While there are some middle schools in our nation where the arts are a well-established cornerstone of curricula, there are far too many schools that provide little or no offerings. Although there are many challenges and constraints that can affect delivery of the arts in elementary schools, middle schools have more severe issues that need to be remedied before rich offerings can be provided.
As opposed to elementary schools, middle schools are organized by teacher and by subject; no longer is one teacher teaching almost every subject in a class. Therefore, staffing and facilities issues are constantly present in secondary schools, especially considering the ever-looming budget cuts that seem to occur each and every year. The organization of middle school schedules, teacher-student ratios, and class time are enough to make a school community’s head spin as well — it is a complex system, there is no doubt.
Ultimately, there are a few common threads that make arts instruction difficult to deliver in secondary schools. Although there is more to it than listed below, here are four major issues that hold middle schools back from a rich arts curriculum:
Coordination. There is a serious lack of continuity in arts education between schools — even schools in the same district. Middle school teachers often have no idea about what students heave learned in elementary school — even with an “entrance exam” or other entry assessment. Some children will have accomplished a great deal in music; others in art and dance — others will have accomplished little. The tight schedules may force teachers to treat everyone as beginners in the first year of middle school at a time when, if they had effective communication between schools and adequate scheduling, some students could accomplish much more in their first year. In some arts disciplines, time lost in younger years is extremely difficult to replace. Many students who were not involved in creative ventures in elementary school can even become self-conscious about taking it up in middle school. This is certainly not their fault — it’s the school’s.
Time. Of course time is a major issue that comes up when discussing a rich and varied curriculum. Yet the arts are too often the first to get the shaft when it comes time for scheduling. Most of the time, arts scheduling is inappropriate, leading to a slow and painful death of the programming. Although I would much rather see something than nothing at all, small time allotment of arts instruction will seriously reduce the quality of work students are capable of producing. Great work in any subject — especially the arts — takes concentration, repetition, and time. Even worse, the sometimes week-long gaps between instruction is completely destructive, both to the program and to our children’s creative spirit. In this case, a huge part of each arts lesson period is spent picking up the pieces from the week before — it’s almost like moving backwards. Middle school children deserve large quantities of time to pursue the arts rigorously according to their passions; whether it be dance, drama, art, music, etc.
Space.

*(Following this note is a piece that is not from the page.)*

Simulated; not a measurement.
{"formula": "C3H10CuO8", "space_group": "P-1", "property": "orbital make-up of the electronic states", "method": {"name": "r²SCAN+rVV10, with Löwdin's projections of the states", "program": "our DFT code", "known_error": "In our tests on 61 crystals, our DFT code and VASP agreed within 0.05 eV on a centre and 1 point on a share nine times in ten, but another choice of orbitals often changes a share by 10 to 60% of itself, and typically moves a centre by 0.1 eV, or by 0.3 for an early metal's d and 0.7 for a metal's p."}, "notes": ["Our DFT code projects the states on free atoms' orbitals, made orthogonal by Löwdin's method, and our own script averages over energy, so counts and shares are approximate.", "A shell's centre is the mean energy of the middle 80% of its filled states, over all its element's atoms, and its marks are the means around their 10% and 90% points. Its count includes its share of the bonds, so a formally empty shell has one too.", "What a shell has below the lowest energy that is counted, as in the 2s bands of N, O and F, is left out, so its count can be short.", "Energies are from the valence-band top, and states are counted down to −12 eV. A shell may have gaps between its marks, so its centre is a mean and needn't be a level. Weight in a distant band can pull a mark far out, and the centre too.", "The shares of the highest filled and the lowest empty state are means over any states that are degenerate with them. Those within 0.3 eV can differ, since a flatter band nearby can outweigh that state.", "The rest of the states lies in shells that aren't named, such as most elements' outer s, or in no orbital, as between the atoms. Most metals' empty p shells aren't projected on, so their neighbours' counts and shares take in part of that weight.", "The remaining notes are on the crystal's structure and ground state.", "r²SCAN binds monovalent Cu in oxides too weakly against divalent Cu and the metal, by about 0.1 eV for each Cu atom in our test against measurement. So it makes Cu₂O unstable against CuO and Cu, though the real one is stable.", "Without a U, the gap in r²SCAN+rVV10 of a compound with moments on an open d shell can be several times too narrow.", "r²SCAN+rVV10 can choose the wrong magnetic order, or give one to a crystal that really has none."], "caution": "The crystal's structure or ground state is in some doubt; see the notes after the results.", "values": {"filled_shells": {"Cu 3d": {"electrons_per_atom": 9.2, "centre_eV": -2.04, "lower_mark_eV": -4.6, "upper_mark_eV": -0.6}, "H 1s": {"electrons_per_atom": 0.4, "centre_eV": -7.29, "lower_mark_eV": -9.1, "upper_mark_eV": -3.9}, "C 2p": {"electrons_per_atom": 2.2, "centre_eV": -6.16, "lower_mark_eV": -8.8, "upper_mark_eV": -2.7}, "O 2p": {"electrons_per_atom": 4.9, "centre_eV": -4.56, "lower_mark_eV": -8.5, "upper_mark_eV": -1.6}}, "shares_within_0.3_eV_of_the_valence_band_top_percent": {"Cu 3d": 64, "O 2p": 31, "the rest": 4}, "shares_within_0.3_eV_of_the_conduction_band_bottom_percent": {"Cu 3d": 70, "O 2p": 23, "H 1s": 1, "the rest": 5}, "shares_of_the_highest_filled_state_percent": {"Cu 3d": 68, "O 2p": 27, "the rest": 4}, "shares_of_the_lowest_empty_state_percent": {"Cu 3d": 71, "O 2p": 22, "H 1s": 1, "the rest": 6}, "other_spins_edge_below_the_valence_band_top_eV": 0.28, "other_spins_edge_above_the_conduction_band_bottom_eV": 2.96, "top_and_bottom_have_opposite_spins": false}, "structure": {"cell": {"a": 5.136, "b": 7.531, "c": 9.948, "alpha": 106.36, "beta": 98.28, "gamma": 94.01}, "sites": [["Cu", "1a", 0, 0, 0], ["Cu", "1b", 0, 0, 0.5], ["H", "2i", 0.1557, 0.5445, 0.291], ["H", "2i", 0.2276, 0.9867, 0.7328], ["H", "2i", 0.2445, 0.9663, 0.2901], ["H", "2i", 0.265, 0.4593, 0.1288], ["H", "2i", 0.2627, 0.2781, 0.8765], ["H", "2i", 0.3159, 0.8088, 0.6267], ["H", "2i", 0.3098, 0.3592, 0.688], ["H", "2i", 0.3646, 0.33, 0.5324], ["H", "2i", 0.3887, 0.841, 0.3761], ["H", "2i", 0.4707, 0.1691, 0.9395], ["C", "2i", 0.1353, 0.6308, 0.8769], ["C", "2i", 0.1457, 0.42, 0.2016], ["C", "2i", 0.2887, 0.2759, 0.2512], ["O", "2i", 0.1691, 0.8884, 0.6399], ["O", "2i", 0.2108, 0.7941, 0.9612], ["O", "2i", 0.2191, 0.8915, 0.3551], ["O", "2i", 0.248, 0.1045, 0.1778], ["O", "2i", 0.2874, 0.5068, 0.8608], ["O", "2i", 0.2906, 0.1542, 0.8848], ["O", "2i", 0.3342, 0.2645, 0.6016], ["O", "2i", 0.4549, 0.3319, 0.3635]], "relaxed_in": "r²SCAN+rVV10", "starting_structure": "a measured one from the Crystallography Open Database"}, "ground_state": {"method": "r²SCAN+rVV10", "program": "our DFT code", "energy_above_hull_meV_per_atom": 52, "magnetic_order": "ferromagnetic", "kind_of_order_is_decided_in_this_method": false}, "notes_on_the_results": {"notes": ["The remaining notes are on the crystal's structure and ground state.", "The magnetic order is undecided, since the lowest states are too close to rank with confidence."]}, "run_times": {"this_property": ["Our DFT code, r²SCAN+rVV10 single point with density of states (44 atoms, 60 k-points, 528-point k-mesh for the density of states, spin-polarised): 3.0 min on 16 vCPUs (AMD EPYC)."]}}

The arts need unique facilities not only for the offerings to happen at all, but for the atmosphere to be ripe for creativity to take place. After all, science teachers have labs and physical education teachers have gymnasiums for this exact reason. Well-designed drama, music and art rooms provide a setting and a mood that allow the facilitation of great expressive work. I’m not saying that a room alone will ensure great quality, merely that a dedicated space that is thoughtfully designed raises students’ expectations and sets the tone for great work to be done. There are too many arts teachers in our schools who are treated like second-rate citizens where space is concerned; many who teach in hallways, closets, from a cart, or in a space from which they need to be dismissed from when “something more important” needs to occur. I believe the problem with space has less to do with a lack of it, and more to do with a lack of support towards the arts to begin with. Which brings me to:
The right attitude. School boards and administrators are the key to developing the right attitudes regarding arts instruction. It is they who determine whether the problems listed above will be fixed. The solutions to coordination, time and space for the arts lie in the attitudes of school leaders — period. Obviously, administrators’ views are affected by political views and community views, but there is a catch 22: how can parents see the value of the arts if schools only give mediocre (at best) support to them in the first place? It’s a vicious cycle, and it’s only when communities see great arts program in action that they truly understand the transformative effect it can have on their children.
Sadly, the problem with arts in middle schools all comes back to testing. The forms of assessment we are using in this country (all knowledge-based) are not compatible with what is achieved in the arts. What is tested is taught, and this greatly affects the arts in schools, whether it is the way they are taught, or if they are even offered at all. In many schools, the arts have suffered so long that it will take years, and a lot of money, to turn things around.
Some schools around the world have made great strides toward not only revitalizing the arts but also using them to reinvent their middle schools. This work takes leadership, innovation, and a strong unified vision of the arts being central to human growth and learning by all stakeholders in the school community. The arts should have a claim on a major part of curriculum time, school budget monies, rooms, materials, and staffing. At the end of the day, time and money are not sufficient excuses for depriving our children of the deeper facets of education.